On Saturday, February 3, 2018 at 8:10:38 PM UTC-5, Steven D'Aprano wrote:
>
> On Sun, Feb 04, 2018 at 10:54:53AM +1100, Chris Angelico wrote: 
>
> > Picking up this one as an example, but this applies to all of them: 
> > the transformation you're giving here is dangerously flawed. If there 
> > are any regex special characters in the strings, this will either bomb 
> > with an exception, or silently do the wrong thing. The correct way to 
> > do it is (at least, I think it is): 
> > 
> > re.match("|".join(map(re.escape, strings)), testme) 
> > 
> > With that gotcha lurking in the wings, I think this should not be 
> > cavalierly dismissed with "just 'import re' and be done with it". 
>
> Indeed. 
>
> This is not Perl and "just use a regex" is not a close fit to the 
> culture of Python. 
>
> Regexes are a completely separate mini-language, and one which is the 
> opposite of Pythonic. Instead of "executable pseudo-code", regexes are 
> excessively terse and cryptic once you get past the simple examples. 
> Doing anything complicated using regexes is painful. 
>
> Even Larry Wall has criticised regex syntax for choosing poor defaults 
> and information density. (Rarely used symbols get a single character, 
> while frequently needed symbols are coded as multiple characters, so 
> Perlish syntax has the worst of both worlds: too terse for casual users, 
> too verbose for experts, hard to maintain for everyone.) 
>
> Any serious programmer should have at least a passing familiarity with 
> regexes. They are ubiquitous, and useful, especially as a common 
> mini-language for user-specified searching. 
>
> But I consider regexes to be the fall-back for when Python doesn't 
> support the kind of string matching operation I need, not the primary 
> solution. I would never write: 
>
>     re.match('start', text) 
>     re.search('spam', text) 
>
> when 
>
>     text.startswith('start') 
>     text.find('spam') 
>
> will do. I think this proposal to add more power to the string methods 
> is worth some serious consideration. 
>

Completely agree with the sentiment.  I don't know about this proposal, but 
complicated regular expressions are never a good solution even when they 
are the best solution.

■ ■ ■ ■

(What is needed):
According to the email thread on regexes, for what does Larry Wall criticize regex syntax?

(Supplied data):
■ ■ ■ ■

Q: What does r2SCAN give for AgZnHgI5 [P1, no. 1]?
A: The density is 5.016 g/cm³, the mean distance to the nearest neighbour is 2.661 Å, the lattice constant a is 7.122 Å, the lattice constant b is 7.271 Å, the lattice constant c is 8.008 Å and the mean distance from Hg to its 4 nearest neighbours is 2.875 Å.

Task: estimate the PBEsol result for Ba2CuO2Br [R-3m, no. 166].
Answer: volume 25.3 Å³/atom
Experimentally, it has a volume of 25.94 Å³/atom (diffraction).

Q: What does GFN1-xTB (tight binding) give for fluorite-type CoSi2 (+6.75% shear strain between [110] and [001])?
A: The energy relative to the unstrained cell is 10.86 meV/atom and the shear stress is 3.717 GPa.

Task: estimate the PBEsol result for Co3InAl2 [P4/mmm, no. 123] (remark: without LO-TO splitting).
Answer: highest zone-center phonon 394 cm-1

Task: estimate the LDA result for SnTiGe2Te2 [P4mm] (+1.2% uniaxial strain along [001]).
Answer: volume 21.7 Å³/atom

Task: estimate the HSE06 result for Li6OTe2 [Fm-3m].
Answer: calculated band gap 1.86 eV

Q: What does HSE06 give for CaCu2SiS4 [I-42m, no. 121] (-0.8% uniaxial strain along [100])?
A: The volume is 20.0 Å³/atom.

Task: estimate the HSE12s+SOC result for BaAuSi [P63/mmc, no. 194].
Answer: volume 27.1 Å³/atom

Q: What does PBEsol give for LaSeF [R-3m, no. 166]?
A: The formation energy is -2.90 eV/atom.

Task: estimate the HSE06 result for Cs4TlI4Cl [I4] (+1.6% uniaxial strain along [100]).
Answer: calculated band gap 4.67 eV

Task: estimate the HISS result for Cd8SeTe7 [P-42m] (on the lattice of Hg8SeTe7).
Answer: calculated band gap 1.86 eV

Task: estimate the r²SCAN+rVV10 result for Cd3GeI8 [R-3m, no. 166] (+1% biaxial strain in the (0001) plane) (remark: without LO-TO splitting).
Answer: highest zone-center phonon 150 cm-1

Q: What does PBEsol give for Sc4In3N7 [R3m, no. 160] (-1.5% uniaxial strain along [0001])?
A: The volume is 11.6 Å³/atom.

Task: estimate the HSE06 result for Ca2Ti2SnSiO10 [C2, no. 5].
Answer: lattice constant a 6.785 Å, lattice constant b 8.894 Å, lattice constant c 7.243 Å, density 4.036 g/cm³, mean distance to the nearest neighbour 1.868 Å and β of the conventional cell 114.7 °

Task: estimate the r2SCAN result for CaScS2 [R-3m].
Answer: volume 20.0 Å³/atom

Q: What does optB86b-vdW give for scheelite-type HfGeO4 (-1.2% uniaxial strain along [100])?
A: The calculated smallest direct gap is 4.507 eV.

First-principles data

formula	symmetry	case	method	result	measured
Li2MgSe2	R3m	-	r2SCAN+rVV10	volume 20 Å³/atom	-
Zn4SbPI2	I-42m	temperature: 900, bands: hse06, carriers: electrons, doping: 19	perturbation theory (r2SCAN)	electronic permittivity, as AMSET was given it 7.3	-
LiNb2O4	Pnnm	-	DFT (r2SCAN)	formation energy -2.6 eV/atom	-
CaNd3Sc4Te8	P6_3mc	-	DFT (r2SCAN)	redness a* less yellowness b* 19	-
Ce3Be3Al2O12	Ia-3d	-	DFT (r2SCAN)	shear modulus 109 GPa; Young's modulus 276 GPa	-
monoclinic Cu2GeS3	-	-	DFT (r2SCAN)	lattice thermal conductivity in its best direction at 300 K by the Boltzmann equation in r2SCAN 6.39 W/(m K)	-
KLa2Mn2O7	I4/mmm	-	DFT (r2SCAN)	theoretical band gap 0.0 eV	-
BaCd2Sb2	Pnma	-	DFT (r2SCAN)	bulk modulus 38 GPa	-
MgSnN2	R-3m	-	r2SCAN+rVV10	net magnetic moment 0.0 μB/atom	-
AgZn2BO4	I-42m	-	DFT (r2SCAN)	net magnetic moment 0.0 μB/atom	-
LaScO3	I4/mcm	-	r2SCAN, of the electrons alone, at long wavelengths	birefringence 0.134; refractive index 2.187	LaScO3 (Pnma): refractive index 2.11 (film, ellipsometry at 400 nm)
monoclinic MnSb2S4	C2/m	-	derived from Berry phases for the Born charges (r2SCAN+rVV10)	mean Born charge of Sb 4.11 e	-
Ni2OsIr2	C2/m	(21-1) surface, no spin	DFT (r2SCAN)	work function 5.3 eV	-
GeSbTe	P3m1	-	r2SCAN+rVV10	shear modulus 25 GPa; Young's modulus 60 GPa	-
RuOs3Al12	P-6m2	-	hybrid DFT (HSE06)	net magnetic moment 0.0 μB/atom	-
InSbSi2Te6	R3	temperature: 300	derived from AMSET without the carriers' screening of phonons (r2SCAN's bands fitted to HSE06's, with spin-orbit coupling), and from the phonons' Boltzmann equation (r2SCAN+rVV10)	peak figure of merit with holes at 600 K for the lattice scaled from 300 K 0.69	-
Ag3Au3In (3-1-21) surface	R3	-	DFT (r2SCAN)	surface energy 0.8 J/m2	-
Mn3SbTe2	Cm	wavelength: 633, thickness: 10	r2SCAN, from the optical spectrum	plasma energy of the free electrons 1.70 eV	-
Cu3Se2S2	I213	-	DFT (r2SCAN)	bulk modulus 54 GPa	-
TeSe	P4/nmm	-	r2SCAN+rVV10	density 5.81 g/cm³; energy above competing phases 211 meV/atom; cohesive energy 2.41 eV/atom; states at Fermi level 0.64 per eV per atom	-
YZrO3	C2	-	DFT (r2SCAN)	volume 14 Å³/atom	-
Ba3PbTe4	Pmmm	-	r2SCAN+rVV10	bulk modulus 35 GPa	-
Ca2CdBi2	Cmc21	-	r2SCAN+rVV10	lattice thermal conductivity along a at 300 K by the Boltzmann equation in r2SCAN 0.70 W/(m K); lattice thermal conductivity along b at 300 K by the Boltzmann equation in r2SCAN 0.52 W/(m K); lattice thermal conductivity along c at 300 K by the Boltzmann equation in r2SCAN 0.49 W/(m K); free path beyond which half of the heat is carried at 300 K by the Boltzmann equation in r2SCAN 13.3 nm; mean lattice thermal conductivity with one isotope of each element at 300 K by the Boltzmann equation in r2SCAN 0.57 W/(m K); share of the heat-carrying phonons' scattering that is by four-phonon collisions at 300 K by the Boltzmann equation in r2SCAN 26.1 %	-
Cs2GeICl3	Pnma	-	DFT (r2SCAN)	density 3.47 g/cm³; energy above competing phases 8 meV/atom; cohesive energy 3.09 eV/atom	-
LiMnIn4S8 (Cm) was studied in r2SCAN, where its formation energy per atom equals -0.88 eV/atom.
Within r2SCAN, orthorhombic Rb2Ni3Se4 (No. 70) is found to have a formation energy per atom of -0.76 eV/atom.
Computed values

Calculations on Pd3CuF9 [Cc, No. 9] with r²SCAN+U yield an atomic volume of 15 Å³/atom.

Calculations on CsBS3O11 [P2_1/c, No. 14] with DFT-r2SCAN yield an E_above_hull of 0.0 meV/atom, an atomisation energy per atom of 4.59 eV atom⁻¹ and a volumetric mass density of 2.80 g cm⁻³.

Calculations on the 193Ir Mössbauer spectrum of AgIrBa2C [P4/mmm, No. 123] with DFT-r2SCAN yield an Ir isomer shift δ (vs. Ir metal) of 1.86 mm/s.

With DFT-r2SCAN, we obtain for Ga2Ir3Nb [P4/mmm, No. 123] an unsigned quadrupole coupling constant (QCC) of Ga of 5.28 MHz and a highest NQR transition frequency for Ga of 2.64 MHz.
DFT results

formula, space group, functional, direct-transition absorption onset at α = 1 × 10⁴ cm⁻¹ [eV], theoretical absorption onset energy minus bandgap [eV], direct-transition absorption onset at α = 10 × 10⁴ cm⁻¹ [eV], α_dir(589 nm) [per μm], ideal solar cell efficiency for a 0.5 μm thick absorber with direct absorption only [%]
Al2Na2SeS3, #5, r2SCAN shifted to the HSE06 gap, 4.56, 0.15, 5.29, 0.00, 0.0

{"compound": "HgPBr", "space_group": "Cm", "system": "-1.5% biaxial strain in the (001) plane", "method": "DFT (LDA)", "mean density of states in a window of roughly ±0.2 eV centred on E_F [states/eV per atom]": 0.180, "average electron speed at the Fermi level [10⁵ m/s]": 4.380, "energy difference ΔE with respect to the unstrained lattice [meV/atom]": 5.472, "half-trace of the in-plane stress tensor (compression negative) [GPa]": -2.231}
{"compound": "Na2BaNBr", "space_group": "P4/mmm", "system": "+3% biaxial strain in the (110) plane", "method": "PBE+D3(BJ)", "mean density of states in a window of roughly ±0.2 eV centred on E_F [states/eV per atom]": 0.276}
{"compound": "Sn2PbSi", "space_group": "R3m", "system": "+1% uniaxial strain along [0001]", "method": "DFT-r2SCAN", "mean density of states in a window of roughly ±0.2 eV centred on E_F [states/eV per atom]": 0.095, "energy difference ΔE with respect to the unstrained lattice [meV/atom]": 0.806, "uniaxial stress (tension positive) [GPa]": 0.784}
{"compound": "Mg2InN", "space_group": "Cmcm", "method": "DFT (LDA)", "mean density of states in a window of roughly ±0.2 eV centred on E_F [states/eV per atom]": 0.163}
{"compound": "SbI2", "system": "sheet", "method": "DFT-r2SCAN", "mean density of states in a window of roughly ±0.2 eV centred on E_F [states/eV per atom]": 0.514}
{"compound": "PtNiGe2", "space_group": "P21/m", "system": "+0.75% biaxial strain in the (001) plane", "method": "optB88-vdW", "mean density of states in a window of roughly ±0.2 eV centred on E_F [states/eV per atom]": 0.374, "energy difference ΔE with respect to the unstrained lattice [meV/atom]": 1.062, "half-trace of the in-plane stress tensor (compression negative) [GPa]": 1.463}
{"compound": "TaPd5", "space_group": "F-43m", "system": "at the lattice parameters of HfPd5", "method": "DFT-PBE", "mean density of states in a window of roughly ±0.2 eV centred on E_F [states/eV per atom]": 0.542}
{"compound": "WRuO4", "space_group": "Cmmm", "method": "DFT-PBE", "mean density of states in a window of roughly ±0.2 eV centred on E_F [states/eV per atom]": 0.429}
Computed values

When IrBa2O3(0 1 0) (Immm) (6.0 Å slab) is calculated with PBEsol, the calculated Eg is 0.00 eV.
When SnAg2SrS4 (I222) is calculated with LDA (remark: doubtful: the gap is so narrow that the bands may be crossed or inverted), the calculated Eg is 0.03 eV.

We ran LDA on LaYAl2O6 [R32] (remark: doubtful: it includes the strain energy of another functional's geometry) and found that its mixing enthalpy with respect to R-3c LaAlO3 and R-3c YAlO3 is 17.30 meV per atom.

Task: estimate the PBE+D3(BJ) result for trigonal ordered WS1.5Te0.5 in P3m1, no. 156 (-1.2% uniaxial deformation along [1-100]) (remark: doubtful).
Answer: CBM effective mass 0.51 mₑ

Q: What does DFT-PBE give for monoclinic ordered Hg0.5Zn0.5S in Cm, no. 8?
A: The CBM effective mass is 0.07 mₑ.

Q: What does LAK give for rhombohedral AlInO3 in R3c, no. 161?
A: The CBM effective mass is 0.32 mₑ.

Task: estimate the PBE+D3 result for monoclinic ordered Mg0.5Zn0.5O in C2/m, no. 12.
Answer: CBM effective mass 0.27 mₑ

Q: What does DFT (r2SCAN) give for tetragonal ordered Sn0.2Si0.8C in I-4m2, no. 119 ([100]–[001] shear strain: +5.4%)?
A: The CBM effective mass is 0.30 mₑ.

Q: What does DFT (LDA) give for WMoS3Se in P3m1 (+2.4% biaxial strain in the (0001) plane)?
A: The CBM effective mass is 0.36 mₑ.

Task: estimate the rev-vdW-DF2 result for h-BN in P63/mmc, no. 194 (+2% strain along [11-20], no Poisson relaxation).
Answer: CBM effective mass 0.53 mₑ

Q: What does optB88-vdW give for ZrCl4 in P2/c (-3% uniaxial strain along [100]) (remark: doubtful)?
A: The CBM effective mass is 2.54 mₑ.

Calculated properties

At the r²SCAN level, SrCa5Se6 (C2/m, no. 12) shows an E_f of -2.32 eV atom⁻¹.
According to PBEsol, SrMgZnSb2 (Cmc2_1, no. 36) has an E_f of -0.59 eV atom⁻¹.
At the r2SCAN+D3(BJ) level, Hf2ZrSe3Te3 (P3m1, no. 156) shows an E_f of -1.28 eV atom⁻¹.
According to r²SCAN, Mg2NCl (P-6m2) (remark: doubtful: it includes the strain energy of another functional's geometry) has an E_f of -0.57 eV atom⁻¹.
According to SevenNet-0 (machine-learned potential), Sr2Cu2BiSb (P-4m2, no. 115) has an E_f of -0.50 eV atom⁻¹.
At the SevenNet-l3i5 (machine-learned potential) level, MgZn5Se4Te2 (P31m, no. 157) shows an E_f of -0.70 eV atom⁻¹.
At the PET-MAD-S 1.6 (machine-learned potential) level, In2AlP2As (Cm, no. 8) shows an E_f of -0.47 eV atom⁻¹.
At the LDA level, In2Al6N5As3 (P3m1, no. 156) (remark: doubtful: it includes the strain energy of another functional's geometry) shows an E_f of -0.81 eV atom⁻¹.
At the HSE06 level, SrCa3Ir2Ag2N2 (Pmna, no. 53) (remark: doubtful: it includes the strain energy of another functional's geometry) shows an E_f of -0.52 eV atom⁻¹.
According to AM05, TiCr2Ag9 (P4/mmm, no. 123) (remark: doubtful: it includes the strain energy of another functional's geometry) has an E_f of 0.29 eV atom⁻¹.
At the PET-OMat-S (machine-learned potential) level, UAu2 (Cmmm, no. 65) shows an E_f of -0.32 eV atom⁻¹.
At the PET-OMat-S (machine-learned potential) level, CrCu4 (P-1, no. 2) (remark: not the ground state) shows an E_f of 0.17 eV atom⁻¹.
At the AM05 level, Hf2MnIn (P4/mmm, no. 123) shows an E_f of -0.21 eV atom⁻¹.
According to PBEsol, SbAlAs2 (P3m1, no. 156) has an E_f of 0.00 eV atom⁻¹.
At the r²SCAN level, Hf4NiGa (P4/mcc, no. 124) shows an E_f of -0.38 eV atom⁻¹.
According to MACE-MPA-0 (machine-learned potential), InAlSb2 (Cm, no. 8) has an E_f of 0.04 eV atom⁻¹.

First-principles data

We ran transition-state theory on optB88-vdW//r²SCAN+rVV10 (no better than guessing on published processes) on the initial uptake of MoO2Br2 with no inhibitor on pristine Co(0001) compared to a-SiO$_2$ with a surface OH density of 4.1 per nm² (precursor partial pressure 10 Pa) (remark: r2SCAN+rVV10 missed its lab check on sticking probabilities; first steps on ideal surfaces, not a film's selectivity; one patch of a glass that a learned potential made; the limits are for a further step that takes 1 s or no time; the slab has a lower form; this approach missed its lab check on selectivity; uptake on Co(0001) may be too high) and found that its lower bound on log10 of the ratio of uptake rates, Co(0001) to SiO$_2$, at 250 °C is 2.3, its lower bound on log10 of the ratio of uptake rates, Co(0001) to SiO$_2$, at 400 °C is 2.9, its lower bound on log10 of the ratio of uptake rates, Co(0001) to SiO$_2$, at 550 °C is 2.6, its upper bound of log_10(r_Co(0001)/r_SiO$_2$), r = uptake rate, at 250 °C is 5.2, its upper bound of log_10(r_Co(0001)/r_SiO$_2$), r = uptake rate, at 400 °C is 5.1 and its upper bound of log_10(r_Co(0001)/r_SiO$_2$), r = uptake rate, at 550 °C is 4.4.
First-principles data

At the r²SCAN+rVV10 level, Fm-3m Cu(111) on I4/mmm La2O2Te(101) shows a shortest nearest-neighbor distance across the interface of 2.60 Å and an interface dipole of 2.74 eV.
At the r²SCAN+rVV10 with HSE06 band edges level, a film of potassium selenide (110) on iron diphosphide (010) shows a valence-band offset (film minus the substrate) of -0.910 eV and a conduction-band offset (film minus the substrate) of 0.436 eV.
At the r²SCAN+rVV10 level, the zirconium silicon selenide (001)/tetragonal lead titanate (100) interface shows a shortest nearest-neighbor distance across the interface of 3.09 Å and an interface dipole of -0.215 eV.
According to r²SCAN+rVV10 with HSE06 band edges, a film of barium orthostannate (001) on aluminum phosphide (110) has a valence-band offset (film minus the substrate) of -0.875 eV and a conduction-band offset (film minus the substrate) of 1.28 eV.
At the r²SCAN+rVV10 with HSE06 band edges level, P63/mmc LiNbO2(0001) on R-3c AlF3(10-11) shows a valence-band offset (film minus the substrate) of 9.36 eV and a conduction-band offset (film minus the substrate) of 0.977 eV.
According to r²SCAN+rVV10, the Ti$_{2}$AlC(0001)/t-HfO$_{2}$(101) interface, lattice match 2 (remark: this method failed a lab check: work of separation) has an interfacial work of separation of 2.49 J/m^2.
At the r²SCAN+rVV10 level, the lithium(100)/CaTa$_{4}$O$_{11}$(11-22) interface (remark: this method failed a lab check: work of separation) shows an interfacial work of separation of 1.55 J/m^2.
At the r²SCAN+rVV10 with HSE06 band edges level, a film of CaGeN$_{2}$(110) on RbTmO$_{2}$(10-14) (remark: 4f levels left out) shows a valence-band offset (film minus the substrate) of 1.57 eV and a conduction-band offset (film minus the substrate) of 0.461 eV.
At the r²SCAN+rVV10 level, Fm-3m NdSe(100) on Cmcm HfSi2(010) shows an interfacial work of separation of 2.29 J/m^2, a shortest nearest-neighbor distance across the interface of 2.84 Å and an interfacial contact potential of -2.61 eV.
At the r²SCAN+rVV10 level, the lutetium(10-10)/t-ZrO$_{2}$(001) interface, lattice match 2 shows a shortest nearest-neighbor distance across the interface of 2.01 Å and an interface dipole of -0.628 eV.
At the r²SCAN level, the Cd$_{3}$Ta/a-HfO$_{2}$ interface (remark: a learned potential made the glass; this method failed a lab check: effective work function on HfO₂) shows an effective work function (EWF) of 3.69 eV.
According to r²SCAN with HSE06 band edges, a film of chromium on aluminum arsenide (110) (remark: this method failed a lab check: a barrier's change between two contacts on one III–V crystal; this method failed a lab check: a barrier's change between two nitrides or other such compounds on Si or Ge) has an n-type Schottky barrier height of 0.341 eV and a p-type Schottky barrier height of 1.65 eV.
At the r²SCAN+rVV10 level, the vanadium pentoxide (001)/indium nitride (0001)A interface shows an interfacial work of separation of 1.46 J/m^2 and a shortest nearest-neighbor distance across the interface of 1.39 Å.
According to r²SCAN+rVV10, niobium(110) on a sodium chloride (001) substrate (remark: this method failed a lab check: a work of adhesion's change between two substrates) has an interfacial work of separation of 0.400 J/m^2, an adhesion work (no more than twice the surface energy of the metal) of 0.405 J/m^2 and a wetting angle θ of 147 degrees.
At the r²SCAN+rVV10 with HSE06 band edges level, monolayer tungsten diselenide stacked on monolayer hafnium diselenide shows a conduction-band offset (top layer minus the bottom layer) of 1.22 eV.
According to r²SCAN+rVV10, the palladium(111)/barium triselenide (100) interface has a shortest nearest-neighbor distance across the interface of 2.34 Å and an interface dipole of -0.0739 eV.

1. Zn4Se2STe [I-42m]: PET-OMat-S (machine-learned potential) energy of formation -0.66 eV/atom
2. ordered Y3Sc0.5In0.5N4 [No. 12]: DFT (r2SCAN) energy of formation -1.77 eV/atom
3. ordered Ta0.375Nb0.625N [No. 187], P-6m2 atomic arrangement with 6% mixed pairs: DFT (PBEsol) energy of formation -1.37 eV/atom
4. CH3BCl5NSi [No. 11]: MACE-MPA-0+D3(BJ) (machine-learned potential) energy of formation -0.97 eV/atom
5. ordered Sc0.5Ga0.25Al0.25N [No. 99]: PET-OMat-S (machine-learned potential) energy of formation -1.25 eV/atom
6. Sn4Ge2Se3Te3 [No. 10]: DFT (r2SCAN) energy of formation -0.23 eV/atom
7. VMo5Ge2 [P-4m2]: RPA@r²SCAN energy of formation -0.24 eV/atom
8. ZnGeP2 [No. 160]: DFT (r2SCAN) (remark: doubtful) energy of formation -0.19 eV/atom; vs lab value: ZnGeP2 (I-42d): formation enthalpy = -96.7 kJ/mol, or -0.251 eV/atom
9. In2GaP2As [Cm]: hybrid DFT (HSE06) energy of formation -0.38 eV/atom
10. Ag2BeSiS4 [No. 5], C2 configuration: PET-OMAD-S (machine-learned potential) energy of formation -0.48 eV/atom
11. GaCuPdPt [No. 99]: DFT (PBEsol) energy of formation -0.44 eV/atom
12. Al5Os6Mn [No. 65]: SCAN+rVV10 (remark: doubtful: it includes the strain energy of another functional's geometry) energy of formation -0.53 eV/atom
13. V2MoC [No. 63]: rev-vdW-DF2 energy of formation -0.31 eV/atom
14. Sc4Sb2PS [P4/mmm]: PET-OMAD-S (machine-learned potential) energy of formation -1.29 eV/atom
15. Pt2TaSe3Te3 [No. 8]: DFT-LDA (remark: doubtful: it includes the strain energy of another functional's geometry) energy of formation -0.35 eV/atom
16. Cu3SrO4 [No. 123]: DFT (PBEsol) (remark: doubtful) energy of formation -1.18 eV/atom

■ ■ ■ ■

(Answer section):
Choosing poor defaults and information density.